*Your instructions*: As you look over the data below, please find each line where the word "biaxial" appears, then copy it.

*Records for this task*:
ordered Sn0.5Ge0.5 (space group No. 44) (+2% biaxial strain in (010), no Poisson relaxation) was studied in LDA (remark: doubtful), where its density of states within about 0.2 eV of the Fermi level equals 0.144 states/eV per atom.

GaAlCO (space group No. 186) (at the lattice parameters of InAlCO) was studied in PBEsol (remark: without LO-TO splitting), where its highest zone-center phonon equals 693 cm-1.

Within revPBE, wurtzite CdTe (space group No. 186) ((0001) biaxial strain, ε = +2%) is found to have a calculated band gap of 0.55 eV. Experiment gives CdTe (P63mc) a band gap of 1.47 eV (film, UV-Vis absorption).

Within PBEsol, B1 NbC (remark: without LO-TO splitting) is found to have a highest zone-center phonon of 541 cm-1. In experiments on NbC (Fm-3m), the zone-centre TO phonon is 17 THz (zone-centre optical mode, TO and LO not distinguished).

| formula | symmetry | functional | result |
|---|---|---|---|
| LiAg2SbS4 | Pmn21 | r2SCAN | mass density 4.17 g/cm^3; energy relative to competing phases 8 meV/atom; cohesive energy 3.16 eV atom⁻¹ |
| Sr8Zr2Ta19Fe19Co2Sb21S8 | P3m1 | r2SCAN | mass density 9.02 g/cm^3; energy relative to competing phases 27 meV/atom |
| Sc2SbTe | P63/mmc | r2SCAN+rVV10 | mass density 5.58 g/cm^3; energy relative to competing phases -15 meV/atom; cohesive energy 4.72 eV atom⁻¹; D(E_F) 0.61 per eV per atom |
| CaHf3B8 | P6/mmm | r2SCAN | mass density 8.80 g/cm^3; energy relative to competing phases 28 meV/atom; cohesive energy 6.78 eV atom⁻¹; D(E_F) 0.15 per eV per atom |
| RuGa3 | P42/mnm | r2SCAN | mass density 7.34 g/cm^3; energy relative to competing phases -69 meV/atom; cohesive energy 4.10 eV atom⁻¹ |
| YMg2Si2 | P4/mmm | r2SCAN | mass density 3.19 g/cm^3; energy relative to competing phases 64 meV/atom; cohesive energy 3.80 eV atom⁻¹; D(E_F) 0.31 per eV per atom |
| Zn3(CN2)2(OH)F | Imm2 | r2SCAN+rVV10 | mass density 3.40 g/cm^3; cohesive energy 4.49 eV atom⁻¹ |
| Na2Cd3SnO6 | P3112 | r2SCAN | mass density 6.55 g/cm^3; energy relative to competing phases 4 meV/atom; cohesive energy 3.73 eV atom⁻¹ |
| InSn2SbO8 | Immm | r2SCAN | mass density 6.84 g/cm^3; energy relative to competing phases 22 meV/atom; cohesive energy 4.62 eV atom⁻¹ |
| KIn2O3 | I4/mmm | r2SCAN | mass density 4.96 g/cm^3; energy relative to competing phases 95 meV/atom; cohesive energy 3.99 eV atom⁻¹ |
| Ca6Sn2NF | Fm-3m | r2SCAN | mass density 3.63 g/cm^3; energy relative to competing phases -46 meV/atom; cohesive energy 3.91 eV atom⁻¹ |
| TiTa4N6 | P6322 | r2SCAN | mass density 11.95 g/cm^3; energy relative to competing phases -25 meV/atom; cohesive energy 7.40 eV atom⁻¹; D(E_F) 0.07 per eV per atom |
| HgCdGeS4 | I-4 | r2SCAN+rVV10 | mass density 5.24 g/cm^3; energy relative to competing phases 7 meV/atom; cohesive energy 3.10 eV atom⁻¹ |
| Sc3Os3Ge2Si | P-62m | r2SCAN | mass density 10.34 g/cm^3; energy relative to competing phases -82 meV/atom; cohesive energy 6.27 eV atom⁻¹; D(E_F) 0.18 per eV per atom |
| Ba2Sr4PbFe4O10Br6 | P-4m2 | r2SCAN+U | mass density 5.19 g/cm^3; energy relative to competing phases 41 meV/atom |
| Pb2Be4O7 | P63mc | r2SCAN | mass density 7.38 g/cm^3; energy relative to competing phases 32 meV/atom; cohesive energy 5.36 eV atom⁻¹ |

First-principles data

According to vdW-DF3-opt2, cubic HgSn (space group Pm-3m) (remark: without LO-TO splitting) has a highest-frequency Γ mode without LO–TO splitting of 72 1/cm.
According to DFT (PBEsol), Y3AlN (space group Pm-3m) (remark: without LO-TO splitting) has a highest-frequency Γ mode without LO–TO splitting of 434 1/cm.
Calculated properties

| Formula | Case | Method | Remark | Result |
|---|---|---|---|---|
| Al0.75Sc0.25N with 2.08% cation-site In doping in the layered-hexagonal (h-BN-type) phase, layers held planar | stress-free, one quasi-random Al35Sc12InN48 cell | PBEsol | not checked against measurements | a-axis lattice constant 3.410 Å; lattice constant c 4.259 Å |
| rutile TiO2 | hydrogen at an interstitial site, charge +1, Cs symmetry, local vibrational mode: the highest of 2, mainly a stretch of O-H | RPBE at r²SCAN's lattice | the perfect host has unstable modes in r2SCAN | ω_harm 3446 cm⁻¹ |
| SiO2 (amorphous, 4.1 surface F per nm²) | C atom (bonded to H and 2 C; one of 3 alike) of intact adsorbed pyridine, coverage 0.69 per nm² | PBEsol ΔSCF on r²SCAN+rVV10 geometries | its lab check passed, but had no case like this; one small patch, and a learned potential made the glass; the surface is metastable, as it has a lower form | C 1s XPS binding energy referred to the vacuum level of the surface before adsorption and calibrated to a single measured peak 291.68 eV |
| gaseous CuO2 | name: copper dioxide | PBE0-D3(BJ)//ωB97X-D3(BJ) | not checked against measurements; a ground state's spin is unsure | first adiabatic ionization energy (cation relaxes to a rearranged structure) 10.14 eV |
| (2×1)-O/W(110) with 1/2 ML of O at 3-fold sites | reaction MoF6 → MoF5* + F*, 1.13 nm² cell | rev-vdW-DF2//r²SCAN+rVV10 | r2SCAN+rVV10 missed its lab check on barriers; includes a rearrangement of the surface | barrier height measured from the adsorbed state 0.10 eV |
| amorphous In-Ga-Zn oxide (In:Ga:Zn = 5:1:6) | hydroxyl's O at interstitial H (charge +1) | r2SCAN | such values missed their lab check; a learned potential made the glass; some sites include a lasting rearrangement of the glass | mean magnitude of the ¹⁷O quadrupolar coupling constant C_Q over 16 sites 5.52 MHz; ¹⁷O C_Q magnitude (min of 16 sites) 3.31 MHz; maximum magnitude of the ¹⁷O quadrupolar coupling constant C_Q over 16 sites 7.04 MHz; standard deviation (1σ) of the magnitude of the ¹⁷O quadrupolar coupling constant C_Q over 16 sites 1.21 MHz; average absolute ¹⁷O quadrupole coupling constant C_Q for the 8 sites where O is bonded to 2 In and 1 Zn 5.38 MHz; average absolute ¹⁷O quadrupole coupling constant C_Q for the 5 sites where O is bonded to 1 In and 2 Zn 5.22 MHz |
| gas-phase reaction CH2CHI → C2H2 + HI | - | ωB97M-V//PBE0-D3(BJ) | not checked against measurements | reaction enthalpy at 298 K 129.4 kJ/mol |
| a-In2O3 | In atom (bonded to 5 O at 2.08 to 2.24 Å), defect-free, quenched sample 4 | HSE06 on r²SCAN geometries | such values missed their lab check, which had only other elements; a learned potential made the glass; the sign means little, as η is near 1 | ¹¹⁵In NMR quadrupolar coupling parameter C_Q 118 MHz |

*Written solution*:
ordered Sn0.5Ge0.5 (space group No. 44) (+2% biaxial strain in (010), no Poisson relaxation) was studied in LDA (remark: doubtful), where its density of states within about 0.2 eV of the Fermi level equals 0.144 states/eV per atom.
Within revPBE, wurtzite CdTe (space group No. 186) ((0001) biaxial strain, ε = +2%) is found to have a calculated band gap of 0.55 eV. Experiment gives CdTe (P63mc) a band gap of 1.47 eV (film, UV-Vis absorption).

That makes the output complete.